If the failed controller node had the
StackLight
label, fix the StackLight volume node affinity conflict as described in Delete a cluster machine.Remove the OpenStack port related to the Octavia health manager pod of the failed node:
kubectl -n openstack exec -t <KEYSTONE-CLIENT-POD-NAME> openstack port delete octavia-health-manager-listen-port-<NODE-NAME>
For clouds using Open Virtual Network (OVN) as the networking backend, remove the Northbound and Southbound database members for the failed node:
Log in to the running
openvswitch-ovn-db-XX
pod.Remove an old Northboud database member:
Identify the member to be removed:
ovs-appctl -t /var/run/ovn/ovnnb_db.ctl cluster/status OVN_Northbound
Example of system response:
5d02 Name: OVN_Northbound Cluster ID: 4d61 (4d61fde5-6cd5-449e-9846-34fcb470687b) Server ID: 5d02 (5d022977-982b-4de7-b125-e679746ece8d) Address: tcp:openvswitch-ovn-db-0.ovn-discovery.openstack.svc.cluster.local:6643 Status: cluster member Role: follower Term: 5402 Leader: c617 Vote: c617 Election timer: 10000 Log: [22917, 26535] Entries not yet committed: 0 Entries not yet applied: 0 Connections: ->c617 ->4d1e <-c617 <-0e28 Disconnections: 0 Servers: c617 (c617 at tcp:openvswitch-ovn-db-2.ovn-discovery.openstack.svc.cluster.local:6643) last msg 1153 ms ago 4d1e (4d1e at tcp:openvswitch-ovn-db-1.ovn-discovery.openstack.svc.cluster.local:6643) 0e28 (0e28 at tcp:openvswitch-ovn-db-1.ovn-discovery.openstack.svc.cluster.local:6643) last msg 109828 ms ago 5d02 (5d02 at tcp:openvswitch-ovn-db-0.ovn-discovery.openstack.svc.cluster.local:6643) (self)

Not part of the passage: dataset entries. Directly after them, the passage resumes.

First-principles data

Task: estimate the LDA result for Chevrel phase LuMo6S8 (-1.2% biaxial strain in the (0001) plane) (remark: doubtful).
Answer: N(E) within ~0.4 eV of EF 0.267 states/eV per atom

Task: estimate the r²SCAN result for LiAg3Ir2O6 (C2/m, #12) (-2% uniaxial strain along [010]).
Answer: N(E) within ~0.4 eV of EF 0.386 states/eV per atom, spin polarisation of the electronic states near the Fermi level -67.37 % and maximum atom-resolved spin moment 0.622 Bohr magnetons

Task: estimate the r²SCAN result for PbSiGe2 (Cm, #8) (P1 order with 50% unlike pairs).
Answer: N(E) within ~0.4 eV of EF 0.117 states/eV per atom and relative energy vs. Cm ordering 48.26 meV atom⁻¹

Q: What does LAK give for MoVSn2Se8 (Pm, #6) (+1.6% biaxial strain in the (001) plane)?
A: The N(E) within ~0.4 eV of EF is 0.348 states/eV per atom.

Task: estimate the PBEsol result for ordered Sn0.5Si0.25Ge0.25Se2 (P-1, #2) (at 4 GPa).
Answer: N(E) within ~0.4 eV of EF 0.285 states/eV per atom

Q: What does PBE give for CoNi2B3 (C2/m)?
A: The N(E) within ~0.4 eV of EF is 0.386 states/eV per atom and the relative energy vs. Amm2 ordering is -1.802 meV atom⁻¹.

Task: estimate the LDA+SOC result for In (R-3m, #166) (remark: doubtful).
Answer: N(E) within ~0.4 eV of EF 0.420 states/eV per atom

Q: What does PBE+D3(BJ) give for Hf3Ta2S2Se8 (Cm, #8) (+1% biaxial strain in the (010) plane)?
A: The N(E) within ~0.4 eV of EF is 0.316 states/eV per atom, the elastic strain energy is 1.215 meV atom⁻¹ and the mean in-plane stress σ∥ (positive = tensile) is 0.911 GPa.

Task: estimate the PBE result for Au2AgPb (P-6m2) (at 0.5 GPa) (remark: doubtful).
Answer: N(E) within ~0.4 eV of EF 0.354 states/eV per atom

Task: estimate the PBE+D3(BJ) result for NbW2MoS8 (P3m1, #156) (-2% biaxial strain in the (0001) plane).
Answer: N(E) within ~0.4 eV of EF 0.191 states/eV per atom, elastic strain energy 13.33 meV atom⁻¹ and mean in-plane stress σ∥ (positive = tensile) -6.079 GPa

Q: What does PBE+D3(BJ) give for Mo3ReS8 (Imm2, #44) (-0.5% biaxial strain in the (010) plane)?
A: The N(E) within ~0.4 eV of EF is 0.237 states/eV per atom, the elastic strain energy is 0.693 meV atom⁻¹ and the mean in-plane stress σ∥ (positive = tensile) is -1.156 GPa.

Task: estimate the LDA result for TaW2MoS8 (P-6m2) (remark: doubtful).
Answer: N(E) within ~0.4 eV of EF 0.172 states/eV per atom

Task: estimate the rSCAN result for MnFe2 (C2/m, #12) (remark: doubtful).
Answer: N(E) within ~0.4 eV of EF 0.858 states/eV per atom and maximum atom-resolved spin moment 2.258 Bohr magnetons

Task: estimate the PBE result for CoNi3Si4 (Pmc21) (+0.8% biaxial strain in the (001) plane).
Answer: N(E) within ~0.4 eV of EF 0.311 states/eV per atom, elastic strain energy 0.972 meV atom⁻¹ and mean in-plane stress σ∥ (positive = tensile) 1.643 GPa

Q: What does PBEsol give for CrTi4NbN6 (P-3m1, #164)?
A: The N(E) within ~0.4 eV of EF is 0.437 states/eV per atom, the spin polarisation of the electronic states near the Fermi level is 3.76 % and the maximum atom-resolved spin moment is 2.104 Bohr magnetons.

Task: estimate the optB86b-vdW result for W3NbS4Te4 (Pm, #6) (-1.2% biaxial strain in the (010) plane).
Answer: N(E) within ~0.4 eV of EF 0.347 states/eV per atom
Calculated properties

Cs$_{2}$IrOCl$_{5}$ (space group Cmcm) by r2SCAN+rVV10 -> first-neighbor distance r(Ir–O) 1.78 Å, first-neighbor distance r(Ir–Cl) 2.35 Å, first-neighbor distance r(Cs–Cl) 3.43 Å
Ti$_{10}$Sn$_{7}$ (space group P$\bar{3}$1m) by r²SCAN -> bulk modulus B 108 GPa
Hf$_{3}$FeB$_{7}$ (space group Cmcm) by r²SCAN -> net magnetic moment μ 0.00 μB/atom
FeVO$_{4}$·H$_{2}$O (space group P$\bar{1}$) by r2SCAN+U -> average partial charge on iron by Bader partitioning 2.02 e, average partial charge on vanadium by Bader partitioning 2.31 e, average partial charge on oxygen by Bader partitioning -1.12 e, average partial charge on hydrogen by Bader partitioning 0.64 e
Tl2VF5 (space group C2/c) by r2SCAN+U -> hole effective mass at 13° from the normal to the bc plane 13 m0, hole eff. mass (b direction) 28 m0, effective hole mass along a direction tilted 13° from the c axis 40 m0
ScAgGe (space group P-62m) by r²SCAN -> calculated E$_{gap}$ 0.00 eV
RbKLiI$_{3}$ (space group C2/m) by r2SCAN+rVV10 -> Rb 4p PDOS per atom integrated over occupied states 6.0, band center ε_4p − E$_{VBM}$ of occupied Rb states -9.70 eV, K 3p PDOS per atom integrated over occupied states 6.0, band center ε_3p − E$_{VBM}$ of occupied K states -12.63 eV, I 5p PDOS per atom integrated over occupied states 5.7, band center ε_5p − E$_{VBM}$ of occupied I states -0.92 eV
BiCrPaO$_{6}$ (space group P$\bar{3}$1c) by HSE -> calculated smallest valence-to-conduction band separation at the same k-point 1.69 eV, calculated E$_{g}$ (with SOC) 1.54 eV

Al3PAs2 in I-4m2, (100) surface, 4.0 Å film
functional: RPBE
remark: doubtful: it includes the strain energy of another functional's geometry
surface energy: 0.56 J/m2

LiMg2Ga in Fm-3m, (110) surface, 6.9 Å film
functional: PET-OMAD-S (machine-learned potential)
surface energy: 0.65 J/m2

Computed values

r2SCAN run on TiSi2 (Fddd), N migration by the interstitial mechanism, at the highest saddle for diffusion in three dimensions, N next to 2 Si and 2 Ti finished: shortest N-Si distance = 1.71 Å, shortest N-Ti distance = 1.85 Å, distance of N from the nearest ideal Si site = 1.16 Å, length of N's hop = 1.30 Å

Computed values

GaInAsSb (P3m1, no. 156) / GGA-PBE / E_f: -0.19 eV/atom
NiSb (F-43m, no. 216) / GGA-PBE / E_f: 0.18 eV/atom [experiment: NiSb (P63/mmc): formation enthalpy -66 kJ/mol (298 K, thermochemical tables)]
DFT (r2SCAN) run on Sc3GaO (Pm-3m) finished: magnetic moment = 0.00 μ_B/atom
vdW-DF3-opt2 run on Rb2N2Cl (C2/m) (remark: the magnetic order is undecided) finished: magnetic moment = 0.00 μ_B/atom
r²SCAN+U run on KNa2BaFeTi3Si4O18 (P1) finished: magnetic moment = 0.00 μ_B/atom
hybrid DFT (HSE06) run on MnVO4 (Imma) finished: magnetic moment = 0.00 μ_B/atom
DFT (r2SCAN) run on ordered NiGe0.75Si0.25 (P21/m) finished: magnetic moment = 0.00 μ_B/atom
r²SCAN+U run on 9R-barium manganese trioxide (R-3m) finished: magnetic moment = 0.00 μ_B/atom
hybrid DFT (HSE06) run on spinel disilver tungstate finished: magnetic moment = 0.00 μ_B/atom
r²SCAN+U run on NaTl2MoF6 (Fm-3m) (remark: the magnetic order is undecided) finished: magnetic moment = 0.30 μ_B/atom
hybrid DFT (HSE06) run on LaAuO2 (R-3m) finished: magnetic moment = 0.00 μ_B/atom
DFT (r2SCAN) run on LaScS3 (Pnma) finished: magnetic moment = 0.00 μ_B/atom
r²SCAN+rVV10 run on Ba5Sb2O2 (Cc) finished: magnetic moment = 0.00 μ_B/atom
DFT (r2SCAN) run on IrZn (P-6m2) finished: magnetic moment = 0.00 μ_B/atom
rev-vdW-DF2 run on bismuth antimonide (R3m) finished: magnetic moment = 0.00 μ_B/atom
DFT (r2SCAN) run on FeCo4Al3 (Im-3m) finished: magnetic moment = 0.62 μ_B/atom
DFT (r2SCAN) run on iridium ditelluride (C2/m) finished: magnetic moment = 0.00 μ_B/atom
DFT (r2SCAN) run on Mg2HgS3 (Cmc21) finished: magnetic moment = 0.00 μ_B/atom
r²SCAN+rVV10 run on RbPSe3 (P3121) finished: magnetic moment = 0.00 μ_B/atom
DFT (r2SCAN) run on YRh2Zn3 (P6/mmm) finished: magnetic moment = 0.00 μ_B/atom
r²SCAN+rVV10 run on Sc4Bi3Se (P-6m2) finished: magnetic moment = 0.00 μ_B/atom
hybrid DFT (HSE06) run on chalcopyrite BeSnAs2 finished: magnetic moment = 0.00 μ_B/atom
DFT (r2SCAN) run on Sc6TeO12 (R-3) finished: magnetic moment = 0.00 μ_B/atom
DFT (r2SCAN) run on Zr3RuO (Cmcm) finished: magnetic moment = 0.00 μ_B/atom
DFT (r2SCAN) run on Hf3Ni4Ge4 (Immm) finished: magnetic moment = 0.00 μ_B/atom
DFT (r2SCAN) run on CuGaTeSe (Pmm2) finished: magnetic moment = 0.00 μ_B/atom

Simulation summary

- C13H15FN2O3 (P-1): r2SCAN+rVV10 effective mass of holes at 5° to the b-axis 5.9 m_0, hole eff. mass (4° from a) 12 m_0
- orthorhombic BiGa<sub>2</sub>OF<sub>7</sub> (Imm2): DFT-r2SCAN hole effective mass along the c axis 0.96 m_0, b-axis hole effective mass 5.1 m_0, a-axis hole mass m<sub>h</sub>,a 6.2 m_0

Calculated properties

Task: estimate the DD-RSH-CAM result for interstitial Li in HfO2 in Pca21 (remark: this charge state isn't settled).
Answer: distance from the Li atom to its nearest neighbour, O (charge -1) 1.80 Å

DFT results

Crystal; Symmetry; System; Theory; Remark; Result; observed
Sc2NiGa; P4/mmm, tetragonal; -; DFT-r2SCAN; doubtful: two programs disagree under PBEsol; "Drude ħω_p (c-axis component) 3.363 eV; ρλ product along [001] 19.45 10⁻¹⁶ Ω m²"; -
InTe; Fm-3m, cubic; -; TM; -; density of states within about 0.4 eV of the Fermi energy 0.408 states/eV per atom; -
AlIn2GaPSb3; Pm; -; rev-vdW-DF2; doubtful: it includes the strain energy of another functional's geometry; enthalpy of mixing ΔH_mix from the Amm2 end members In3GaPSb3 and Al3GaPSb3 14.77 meV atom⁻¹; -
In2ZrF6; P-3m1; -3.6% biaxial strain in the (0001) plane, other dimensions held; optB88-vdW; -; lowest zone-centre optic mode frequency (negative when imaginary) 40.75 cm^-1; -
InGaAl2P4; I-4, tetragonal; -; DFT-HSE06; -; mean atomic volume 21.7 Å³ per atom; -
CdLuNO; Pmma; -; DFT-HSE06; -; theoretical energy gap 1.66 eV; -
InBi; P4/nmm, tetragonal; -; DFT (LDA); -; "density of states within about 0.2 eV of the Fermi energy 0.273 states/eV per atom; average vF 5.986 10⁵ m/s"; -
Au2HgSnSeTe3; Cm, monoclinic; -; DFT-PBEsol; -; lowest zone-centre optic mode frequency (negative when imaginary) 13.96 cm^-1; -
CsRbH2Te2; Pm, monoclinic; -; r²SCAN+SOC; -; mean atomic volume 37.9 Å³ per atom; -
hexagonal Gd2O3; P-3m1, trigonal; (10-10) plane strained biaxially by -2.4%; DFT-r2SCAN; -; mean atomic volume 13.9 Å³ per atom; unstrained Gd2O3 (Ia-3): volume 15.70 Å³/atom (diffraction)
TaCu; P4/nmm, tetragonal; -; PET-OMat-S (machine-learned potential); doubtful: the cell is unstable against strain in DFT; "stiffness matrix element C11 126.0 GPa; stiffness matrix element C12 206.2 GPa; stiffness matrix element C13 148.3 GPa; stiffness matrix element C33 222.7 GPa; stiffness matrix element C44 64.99 GPa"; -
LiBaSF; P4/nmm, tetragonal; -; CAM-B3LYP; -; theoretical energy gap 7.69 eV; -
PbZn3TeSe3; Pm, monoclinic; -; PET-MAD-S 1.6 (machine-learned potential); -; lowest zone-centre optic mode frequency (negative when imaginary) 38.74 cm^-1; -
zinc-blende BeSe; F-43m; -; DFT-PBEsol; -; mean atomic volume 17.0 Å³ per atom; -
GaAlB2N4; Amm2, orthorhombic; -; DFT-PBEsol; -; "lowest zone-centre optic mode frequency (negative when imaginary) 196.6 cm^-1; average high-frequency dielectric constant 5.173; zero-frequency electronic refractive index (directional average) 2.274"; -
CaS; R3m, rhombohedral; -; sX-LDA; -; theoretical energy gap 3.12 eV; CaS (Fm-3m): band gap 4.4 eV
HfTaAlC; P-6m2; on the lattice of TiTaAlC; WC; -; density of states within about 0.2 eV of the Fermi energy 0.304 states/eV per atom; -
Na2LiAc3Sb3H3; R32, rhombohedral; -; DFT-PBEsol; -; B0 53 GPa; -
BaSrPb2Br8; P-1, triclinic; -; RS-DDH+SOC; -; theoretical energy gap 4.16 eV; -
In7PSb6; I-4m2, tetragonal; -; DFT-PBEsol; -; B0 45 GPa; -
ZnSiO3; P-1; -; MACE-MPA-0 (machine-learned potential); without LO-TO splitting; highest phonon wavenumber at q = 0 (without LO–TO splitting) 916 cm^-1; -
NbPd5Zn; P4/mmm, tetragonal; -; PET-OMat-S (machine-learned potential); -; lowest zone-centre optic mode frequency (negative when imaginary) 101.1 cm^-1; -
Al2TeSe; C2, monoclinic; -; DFT-r2SCAN; -; "mass per unit volume 4.765 g cm⁻³; mean distance to the closest neighbouring atom 2.731 Å; a-axis lattice constant 6.935 Å; unit-cell parameter b 12.04 Å; lattice parameter c 6.928 Å; conventional unit-cell parameter β 109.6 deg"; -
Fe5Ni; P4/mmm, tetragonal; -; DFT-PBEsol; not the ground state; "density of states within about 0.2 eV of the Fermi energy 0.938 states/eV per atom; spin polarisation near the Fermi level 13.90 %; stiffness matrix element C11 426.3 GPa; stiffness matrix element C12 44.58 GPa; stiffness matrix element C13 133.9 GPa; stiffness matrix element C33 333.5 GPa"; -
DFT results

Q: What does HSE give for RbSnInBr2Cl4 (C2) (remark: doubtful)?
A: The hole effective mass m_h* harmonically averaged over directions is 3.755 m0.

Task: estimate the GGA-PBEsol result for TaZrWSi6 (Fmm2) (remark: without LO-TO splitting).
Answer: highest Γ-point phonon frequency 372 cm^-1

Q: What does vdW-DF-C09 give for aluminum monotelluride (Fm-3m) (-0.75% uniaxial strain along [001])?
A: The N(E) within ~0.2 eV of E_F is 0.449 states/eV per atom, the mean Fermi speed is 9.635 10⁵ m/s, the E_strained − E_unstrained is 0.520 meV per atom and the tension-positive uniaxial stress is -0.873 GPa.

Task: estimate the GGA-PBEsol result for CsRbGeBr4 (I4mm) (+2% biaxial strain in the (110) plane).
Answer: E_strained − E_unstrained 2.519 meV per atom and mean in-plane stress σ_∥ (positive = tensile) 0.531 GPa

Task: estimate the SevenNet-0 (machine-learned potential) result for TaIr5 (Cmmm).
Answer: mean atomic volume 15.0 A^3/atom

Q: What does v2-sregTM give for barium hexafluoroiridate(IV) (R-3m) (-0.75% biaxial strain in the (11-20) plane)?
A: The maximum local spin moment is 0.732 Bohr magnetons.

Task: estimate the PET-OMat-S (machine-learned potential) result for Sc3N2 (P-3m1) (+0.5% biaxial strain in the (0001) plane) (remark: without LO-TO splitting).
Answer: highest Γ-point phonon frequency 524 cm^-1

Q: What does PET-OMat-S (machine-learned potential) give for Ru3AlNi2 (P3m1)?
A: The compression modulus is 225 GPa.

[r2SCAN meta-GGA] orthorhombic AlNi₆B₃ in Cmc2₁: average interband ε₂ between 800 and 2500 nm = 35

In the above example output, the
4d1e
member belongs to the failed node.Remove the old member:
ovs-appctl -t /var/run/ovn/ovnnb_db.ctl cluster/kick OVN_Northbound 4d1e sent removal request to leader
Verify that the old member has been removed successfully:
ovs-appctl -t /var/run/ovn/ovnnb_db.ctl cluster/status OVN_Northbound
Example of a successful system response:
5d02 Name: OVN_Northbound Cluster ID: 4d61 (4d61fde5-6cd5-449e-9846-34fcb470687b) Server ID: 5d02 (5d022977-982b-4de7-b125-e679746ece8d) Address: tcp:openvswitch-ovn-db-0.ovn-discovery.openstack.svc.cluster.local:6643 Status: cluster member Role: follower Term: 5402 Leader: c617 Vote: c617 Election timer: 10000 Log: [22917, 26536] Entries not yet committed: 0 Entries not yet applied: 0 Connections: ->c617 <-c617 <-0e28 ->0e28 Disconnections: 1 Servers: c617 (c617 at tcp:openvswitch-ovn-db-2.ovn-discovery.openstack.svc.cluster.local:6643) last msg 3321 ms ago 0e28 (0e28 at tcp:openvswitch-ovn-db-1.ovn-discovery.openstack.svc.cluster.local:6643) last msg 134877 ms ago 5d02 (5d02 at tcp:openvswitch-ovn-db-0.ovn-discovery.openstack.svc.cluster.local:6643) (self)
Remove an old Southbound database member by following the same steps used to remove an old Northbound database member:
Identify the member to be removed:
ovs-appctl -t /var/run/ovn/ovnsb_db.ctl cluster/status OVN_Southbound
Remove the old member:
ovs-appctl -t /var/run/ovn/ovnsb_db.ctl cluster/kick OVN_Southbound <SERVER-ID>